Jesus was poured out like water, he was dried out like potsherd, he was cast as Christ but then he was cast out, the outcast. On the night before he was betrayed and crucified on the cross he said…
This cup is the new covenant in my blood, which is poured out for you. (Luke 22:20)
And so God’s pot was broken like bread and the cup was lifted up for the forgiveness of your sins. God has wet his hands in baptism to mould your mortal clay so you carry what was poured out of the cup of his Son for your salvation. You now contain the life blood of Christ himself in you, given and shed for you for the forgiveness of all your sins.
So as we hear from Paul from the beginning of his first letter to the Corinthians, grace and peace has come to you from God our Father and the Lord Jesus Christ. That God can be thanked for you because of his grace given you in Christ Jesus. You can trust that in him you have been enriched in every way.
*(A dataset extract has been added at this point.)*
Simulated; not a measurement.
{"formula": "LuCu2O4", "space_group": "C2/c", "property": "surface energy and band edges", "of": {"face": "(1 1 1)", "terminations": ["O, with O at 0.12 Å and LuO at 0.25 Å beneath it as cut", "Cu, with O at 0.67 Å beneath it as cut"]}, "method": {"name": "r²SCAN on a slab, with HSE06 for the band edges that are marked so", "program": "dft", "known_error": "Magnets with a gap are untested, and on ten faces of other crystals ionisation energies were on average 0.8 eV too low in r²SCAN and 0.4 eV off in HSE06, and up to 1.7 and 1.1 too low."}, "notes": ["Those differ slightly, which adds to the error of any difference between the runs, and can by itself fail a check.", "The slab was started in the crystal's magnetic order, and no other was tried at the face.", "The band edges are the crystal's own, and leave out the face's states in the gap, which either side may hold.", "The moments are sizes, for each element's outermost atoms, however deep those lie. Each is within a sphere whose radius is about 0.4 of its atom's shortest bond, so a change in that bond at the face changes the value by that alone.", "The slab's two sides differ, so its energy and stress are their means, and any pair of numbers is in the order of the terminations.", "The slab's atoms weren't shaken in DFT, so any distortion that orders the orbitals at the face may have been missed. In our tests with a U on six faces whose ions have a choice of orbitals, shaking lowered two surface energies, by 12 and 23%.", "The slab is bare and stoichiometric. A learned potential (PET-OMat) chose its cut and starting positions, from which r²SCAN relaxed it, with its middle held. A reconstruction may have been missed.", "The remaining notes are on the crystal's structure and ground state.", "r²SCAN can choose the wrong magnetic order, or give one to a crystal that really has none."], "caution": "The crystal's structure or ground state is in some doubt; see the notes after the results.", "structure": {"cell": {"a": 7.741, "b": 9.492, "c": 5.531, "beta": 133.64}, "sites": [["Lu", "4e", 0, 0.3752, 0.25], ["Cu", "4a", 0, 0, 0], ["Cu", "4c", 0.25, 0.25, 0], ["O", "8f", 0.1563, 0.1794, 0.2028], ["O", "8f", 0.2055, 0.4258, 0.0965]], "relaxed_in": "r²SCAN", "starting_structure": "a guess, made by putting other elements into another crystal's structure, and relaxing or resizing it with learned potentials", "slab": {"atoms": 112, "thickness_A": 19.6, "surface_cell": {"a": 6.12, "b": 9.88, "gamma": 96.9}}}, "values": {"mean_surface_energy_J_per_m2": 1.36, "ionisation_energy_eV": [5.51, 4.98], "electron_affinity_eV": [5.13, 4.59], "ionisation_energy_hse06_eV": [6.48, 6.11], "electron_affinity_hse06_eV": [4.64, 4.26], "filled_surface_states_above_valence_top_eV": 0.25, "mean_tensile_surface_stress_averaged_over_directions_N_per_m": 1.6, "outer_atoms_move_out_from_slab_middle_A": [{"O": -0.11}, {"Cu": -0.43}], "moment_within_spheres_of_topmost_atoms_μB": [{"Cu": {"least": 0.01, "greatest": 0.55}}, {"Cu": 0.23}], "their_moment_within_spheres_in_the_crystal_μB": [{"Cu": {"least": 0.02, "greatest": 0.57}}, {"Cu": 0.57}]}, "ground_state": {"method": "r²SCAN", "program": "dft", "energy_above_hull_meV_per_atom": 0, "magnetic_order": "antiferromagnetic"}, "notes_on_the_results": {"notes": ["The cut breaks 10.0 Lu–O (2.32 to 2.36 Å) and 6.7 Cu–O (1.91 to 1.94 Å) bonds per nm², besides 1.7 Cu–O (2.77 Å) contacts, for the two new faces together.", "Another cut of this face gives 1.4 J/m², as the mean of its two sides.", "The remaining notes are on the crystal's structure and ground state.", "Without a U, the gap in r²SCAN of a compound with moments on an open d shell can be several times too narrow."]}, "run_times": {"this_property": ["The learned potential PET-OMat, first guess at the structure, which DFT may not use (14 atoms): 9 s on 4 vCPUs (AMD EPYC).", "The learned potential PET-OMat, screening and relaxations of candidate slabs, 3 runs (at most 96 atoms): from 2.2 min (1 face) to 6.9 min (13 faces) on 16 vCPUs (AMD EPYC), summing to 11 min.", "r²SCAN single point, 20 runs (spin-polarised): from 17 s (14 atoms, 210 k-points) to 12 min (112 atoms, 15 k-points, cell with vacuum) on 16 vCPUs, summing to 79 min.", "r²SCAN single point, 4 runs (spin-polarised, cell with vacuum): from 7.5 min to 10 min (both of those: 70 atoms, 90 k-points) on 32 vCPUs (AMD EPYC), summing to 34 min.", "r²SCAN relaxation in a fixed cell, 8 runs (spin-polarised, cell with vacuum): from 4.0 min (70 atoms, 16 k-points, 6 steps) to 13 min (84 atoms, 24 k-points, 6 steps) on 16 vCPUs (AMD EPYC), summing to 62 min.", "r²SCAN relaxation in a fixed cell (140 atoms, 24 k-points, spin-polarised, cell with vacuum, 5 steps): 7.8 min on 32 vCPUs (AMD EPYC).", "r²SCAN single point with band energies, 3 runs (spin-polarised): from 17 s (14 atoms, 128 k-points, bands at 1 k-point) to 12 min (112 atoms, 15 k-points, bands at 17 k-points, cell with vacuum) on 16 vCPUs (AMD EPYC), summing to 22 min.", "r²SCAN single point with band energies (14 atoms, 60 k-points, bands at 1 k-point, spin-polarised): 27 s on 4 vCPUs (AMD EPYC).", "r²SCAN single point with band energies (70 atoms, 90 k-points, bands at 29 k-points, spin-polarised, cell with vacuum): 8.6 min on 32 vCPUs (AMD EPYC).", "HSE06 single point with band energies (14 atoms, 60 k-points, bands at 5 k-points, spin-polarised): 46 s on 16 vCPUs (AMD EPYC).", "HSE06 single point, 2 runs (70 atoms, 6 k-points, spin-polarised, cell with vacuum): 1.9 to 2.1 h each on 32 vCPUs (AMD EPYC).", "r²SCAN relaxation in a fixed cell (42 atoms, 16 k-points, spin-polarised, cell with vacuum, 7 steps): 13 min on 16 vCPUs (AMD EPYC).", "HSE06 single point (42 atoms, 16 k-points, spin-polarised, cell with vacuum): 8.9 min on 16 vCPUs (AMD EPYC).", "HSE06 single point, unfinished (84 atoms, 12 k-points, spin-polarised, cell with vacuum): 7.5 h on 32 vCPUs (AMD EPYC).", "Together these used 446 vCPU-hours.", "These runs were for 5 cuts of its faces together."]}}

Therefore, know, you do not lack any spiritual gift as you eagerly wait for our Lord Jesus Christ to be revealed. Also know as you struggle with your fragility, only Christ who continually sends the Holy Spirit through his written word will keep you strong to the end, so you will be blameless on the day of our Lord Jesus Christ.
And God, who has called you into fellowship with his Son Jesus Christ our Lord, is faithful. He won’t let you down, but he will allow you to be poured out and broken so Christ might flow onto others. But after it is done those who trust his faithfulness will be raised like Christ, to be with Christ, restored and revived, in all the holiness and peace of eternal life, forevermore Amen.